Book Reviews
Living in the Light: Money, Sex, and Power, by John Piper | Review by Rosa Byler
Those who are familiar with John Piper’s sermons and books know that sooner or later the discussion always circles around to the glory of God. This little book is no exception. Money, sex, and power, gifts God intended to show His supreme worth, are generally misunderstood and misused by fallen humanity. How Christians can glorify God and enjoy these blessings without either denying or worshiping them is the subject of Living in the Light.
Piper begins by clarifying terms. Money is currency representing specific quantities of value; sex is experiencing, seeking to have, or seeking to give “erotic stimulation”; and power is “the capacity to get what you want.” (17-19) He cautions that surface definitions, however, are likely to cover only the proverbial tip of such icebergs as “covetousness, greed, fear, envy, and cravings for safety, prestige, or control.” Piper describes these “foundational realities” necessary to a biblical understanding and explains (from Romans 1-3) why sinful man’s inclination is to exchange God’s glory for life patterns of lesser worth.
The middle section of the book outlines the dangers inherent to each gift—placing a higher value on the gift than the Giver will reveal itself in different ways.
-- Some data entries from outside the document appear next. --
First-principles data

[HSE06 hybrid DFT] potassium metatitanate (Cmcm), Sr at the K position, site fraction 1/12: theoretical widest gap near the Fermi level = 3.709 eV, theoretical gap between filled and empty levels = 1.611 eV, net spin moment of the cell = 1 μB, largest spin moment on one atom = 0.578 μB
[r2SCAN meta-GGA] SrMgAgAl2 (Imm2): lattice constant a = 4.423 Å, lattice constant b = 4.557 Å, lattice constant c = 11.60 Å, density = 3.890 g/cm³, mean distance to the nearest neighbour = 2.822 Å, shortest distance between two atoms = 2.617 Å
[PET-OMat-S (machine-learned potential)] KCaAs (P4/nmm), neutral K vacancy, 24-atom supercell, elemental reference states: defect formation energy = 1.42 eV
[HSE06 hybrid DFT] La5Ag2Zn (I4/mcm), neutral La vacancy (14-fold site), 32-atom cell, from the pure elements (remark: doubtful: it includes the strain energy of another functional's geometry): defect formation energy = 1.26 eV
[r2SCAN+D3(BJ)] NbMoSe3Te (Imm2): lattice constant a = 3.438 Å, lattice constant b = 26.46 Å, lattice constant c = 5.952 Å, density = 6.789 g/cm³, mean distance to the nearest neighbour = 2.591 Å, mean distance from Nb to its 6 nearest neighbours = 2.592 Å
[HSE06 hybrid DFT] (100) La3AlO surface (Cmcm), 3.8 Å thick film: theoretical band gap = 0.00 eV
[PET-OMat-S (machine-learned potential)] Ca4Ag3AuPb8 (I-42m): bulk modulus = 39 GPa
[HSE06 hybrid DFT] (110) monoclinic hafnium(IV) oxide surface (P21/c), 7.2 Å thick film: theoretical smallest direct gap = 5.405 eV; vs experiment: bulk HfO2 (monoclinic, P21/c): smallest direct gap = 5.61 eV (powder, 300 K, diffuse reflectance)
[DFT (PBEsol)] Ta2PtGe2 (C2/m): energy of formation = -0.32 eV/atom
[MVS] Y3PTe2, film with its surfaces parallel to the (10-10) planes, approximately 11 Å thick, indexed in the unit cell of the ordered structure: work function = 3.44 eV
[r2SCAN meta-GGA] TaTiW2Mo2 (I4/mmm): volume = 16.0 Å³/atom
[HSE06 hybrid DFT] (101) AuGaSe2 surface (P42/m), 8.8 Å thick film: theoretical smallest direct gap = 3.036 eV
[optB88-vdW] Mn2Au3Al (P4mm), Pt at the Au position (next to 4 Al, 1 Au and 5 Mn), site fraction 1/12: density of states within about 0.4 eV of the Fermi level = 0.570 states/eV per atom, spin polarisation near the Fermi level = -43.73 %, net spin moment of the cell = 32.32 μB, largest spin moment on one atom = 3.847 μB
[DFT (PBEsol)] PtAuGa2 (P-3m1), Pd at the Au position, site fraction 1/9: density of states within about 0.4 eV of the Fermi level = 0.346 states/eV per atom
[RPA@PBEsol] FeCo3 (Pm-3m) (remark: doubtful: it includes the strain energy of another functional's geometry): energy of mixing from Fe and Co in the Fm-3m structure = -39.64 meV/atom
[WC+SOC] Ca2ScAg3 (P4/mmm), Pd at the Ag position (13-fold site), 16.7% Pd substitution (remark: doubtful: the k-mesh, or the interpolation on it, may be too coarse): density of states within about 0.4 eV of the Fermi level = 0.667 states/eV per atom
[r2SCAN meta-GGA] europium stannate pyrochlore: density of states within about 0.4 eV of the Fermi level = 0.189 states/eV per atom, spin polarisation near the Fermi level = 98.67 %, largest spin moment on one atom = 5.904 μB
[HSE06 hybrid DFT] (110) BaSrPdAg surface (F-43m), 16.2 Å thick film (remark: doubtful: it includes the strain energy of another functional's geometry): surface energy = 0.42 J/m2
[DFT (PBEsol)] MgZrRhIn (F-43m): bulk modulus = 127 GPa
[HSE12s] (100) CaMg5Cu2 surface (Immm), 10.2 Å thick film: theoretical band gap = 0.00 eV
[DFT-LDA] YBiO4 (P2/c): mean electron mass = 0.34 m_e
[DFT (PBEsol)] Ti2Pd2Ni2InAl (P-4m2), Li substituting for Pd, 1 in 8: substitution energy = 1.04 eV
[DFT (PBEsol)] TaNbMo2 (P4/mmm), Hf at the Ta position, site fraction 1/8: density of states within about 0.4 eV of the Fermi level = 0.717 states/eV per atom
[OFR2] Ru2CoNi2Al5 (P4mm), neutral Ni vacancy (14-fold site), 40-atom cell, from the pure elements (remark: doubtful: it includes the strain energy of another functional's geometry): defect formation energy = 1.52 eV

Same-sex relationships are the clearest evidence of a disordered sexuality, but any illicit relationships are uniquely damaging to the body (I Cor. 6:18). A consuming pursuit of money deceives us into thinking material things more satisfying than God. Power has the potential not only for accomplishing evil but the personal exaltation even of those who use it for good.
Piper compares sex, money, and power to planets orbiting the sun. Following the gravitational pull of any other star will draw them out of orbit, resulting in chaos. We were created to center our lives around the all-satisfying glory of God; when anything else becomes the most important, the outcome is ruin and destruction.
The last two chapters are about “deliverance and deployment”: how the gospel delivers us from legal guilt, sin, and spiritual blindness into a progressively deeper treasuring of God’s glory. Returning these three gifts to their proper place actually offers them back to us in a fuller form than we could have imagined while clutching them tightly as ends in themselves. Piper cautions against “false religions” that suggest all three were results of the Fall.
This book is short and easily read, with excellent material. From a purely literary perspective, however, John Piper is first and foremost a preacher; and as preachers must do, he repeats his ideas in order for the “congregation” to remember them. The resulting sermon in book form is somewhat wordy and repetitious—yet the advantage is that the central theme will percolate in the mind and not be quickly shaken off. Living in the Light is a book worth reading and sharing.